Following this complaint, the contracting authority revised its decision and decided to award the public contract to Company B despite the “zero” indicated in its tender documents.
Challenging the withdrawal of the first award decision and the award of the public contract to its competitor, Company A, which had now been reclassified as the runner-up, contested the non-application by the contracting authority of the rule set out in Articles 61 and 63 of the RMP, arguing in substance that there had been an unlawful adjustment to B’s tender and that it was up to the interim judge to apply the solutions adopted by the lower courts.
Endorsing the position developed in his previous order on public contracts, the President of the Administrative Court of Luxembourg completed his approach by pointing out that the contracting authority’s change of mind could not be assimilated to a regularisation of the bid but merely amounted to an assessment of the bid at its fair value in the light of the explanations provided:
It also appears that the indication of a “zero” price in this case did not lead to a modification of the initial offer, nor, as Company A maintains, to any “regularisation”, nor, even less, to the opening up of a possibility, through the possible subterfuge of the indication of a “zero” price, of hiding a position with a view to the late indication, all of which would violate the principle of equality of tenders and would jeopardise the comparability of tenders, since Company B had only, in its request for an injunction of 1 August 2023, informed the contracting authority of the reasons for indicating such a “zero” price, namely that the two refuse containers were offered by the supplier.

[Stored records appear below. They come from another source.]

DFT results

According to r²SCAN, the asymmetric 61.9° grain boundary (1 -5 5)/(-7 -1 1) (Σ17) in fluorite AuAl2 (remark: not checked against measurements) has an interfacial energy of the grain boundary of 0.88 J/m^2.
According to RPBE//rev-vdW-DF2, atomic N adsorbed on Mo(110) precovered with 7.1 NH per nm² (1.12 nm² cell) (remark: the same calculation in rev-vdW-DF2 missed its lab check on clean surfaces; the layer has a lower arrangement that the search missed; the search may have missed a lower arrangement of the layer) has an energy of formation from NH₃(g) and H₂(g) of -0.25 eV and a change in adsorbate binding energy from the clean surface (positive = weakened, negative = strengthened) of 0.34 eV.
At the a collision-limit estimate on PBE0-D3(BJ) with Lindemann falloff level, the gas-phase reaction Ru(CH3)Cp(CO)2 → RuCp(CO)2 + CH3 (remark: not checked against measurements) shows an upper-limit log10 k (k in s⁻¹) at 300 °C with 100 Pa of N₂ as bath gas of -1.9.
At the rev-vdW-DF2 level, the band of the antisymmetric Ge-H stretch of GeH3 bonded to Ge (2 modes per cell) at the reacting site after the step GeH4(g) → GeH3* + H* (at the two atoms of one dimer (bare Ge and bare Ge)) on Si(001)-2×1 with adsorbed H on all spectator sites (in-plane cell area of 2.4 nm²) (remark: not checked against measurements; the product may have lower forms) shows a per-cell infrared absorption intensity for light polarized normal to the surface of 20 km/mol.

When monoclinic Y5ScSb6 (space group C2/m) (-0.75% biaxial strain in the (001) plane) is calculated with DFT (PBEsol), the theoretical energy band gap is 0.00 eV. We ran r2SCAN meta-GGA on WTe2 (space group P-6m2) (-1.5% biaxial strain in the (0001) plane) and found that its theoretical energy band gap is 1.05 eV. When WTe2 (1T', 6-layer polytype) is measured, the band gap is 0.06 eV (quantum spin Hall monolayer on bilayer graphene/6H-SiC, ARPES). We ran PBEsol+DMFT on Ir4CoAl5 (space group P4/mmm) (+1.2% biaxial strain in the (001) plane) and found that its theoretical energy band gap is 0.00 eV. We ran PBE0-1/3 on monoclinic CdAl4SbAs3Se (space group Pm) (+1.5% biaxial strain in the (100) plane) and found that its theoretical energy band gap is 2.72 eV.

On the other hand, and with regard to the role to which he should be confined, the judge admits that he cannot encroach on the analysis of the trial judges, but that this role should not render the judge’s office impervious to “parallel developments in case law“, especially if these make it possible to confirm the obviousness of the solution to be reached:
(…) However, this position of archivist in principle should not condemn the summary jurisdiction judge to immobility or to a wait-and-see attitude in the absence of recent case law, an absence resulting from the simple fact that the trial judges have not recently had to deal with such a question, while foreign case law and the general principles laid down by the Administrative Court tend towards a less formalistic and rigorous application of the disputed provision, the absence of recent case law cannot condemn the interim relief judge to confine himself to a backward-looking attitude and ignore parallel developments in case law.
Against this background, the President of the Administrative Court dismissed the action brought by Company A, thereby validating the approach of the contracting authority in admitting the disgression of the rule in Article 61 of the RMP.
4. Important points
From the point of view of the contracting authority, and in the presence of a “zero” (or “0”, or “nil”, or a crossed-out position), it is advisable to be cautious and ask the tenderer for explanations in order to understand the reasons for this anomaly.
If there are relevant reasons, a contracting authority should in principle accept the tender and refuse to apply article 61 of the RMP automatically.
In the absence of a response, or faced with an unsatisfactory response, the public purchaser will regain the option of rejecting the tender, being able to consider in particular that the absence of a price given for one (or more) position(s) prevents an effective comparison of the tenders submitted, if not an assessment of the economic viability of a tender.
From the tenderer’s point of view, it is still recommended that all the positions in the schedule be costed.
In the event of a similar situation, an explanatory note should accompany the bid submitted to defuse the problem by indicating from the outset the reasons for indicating a zero.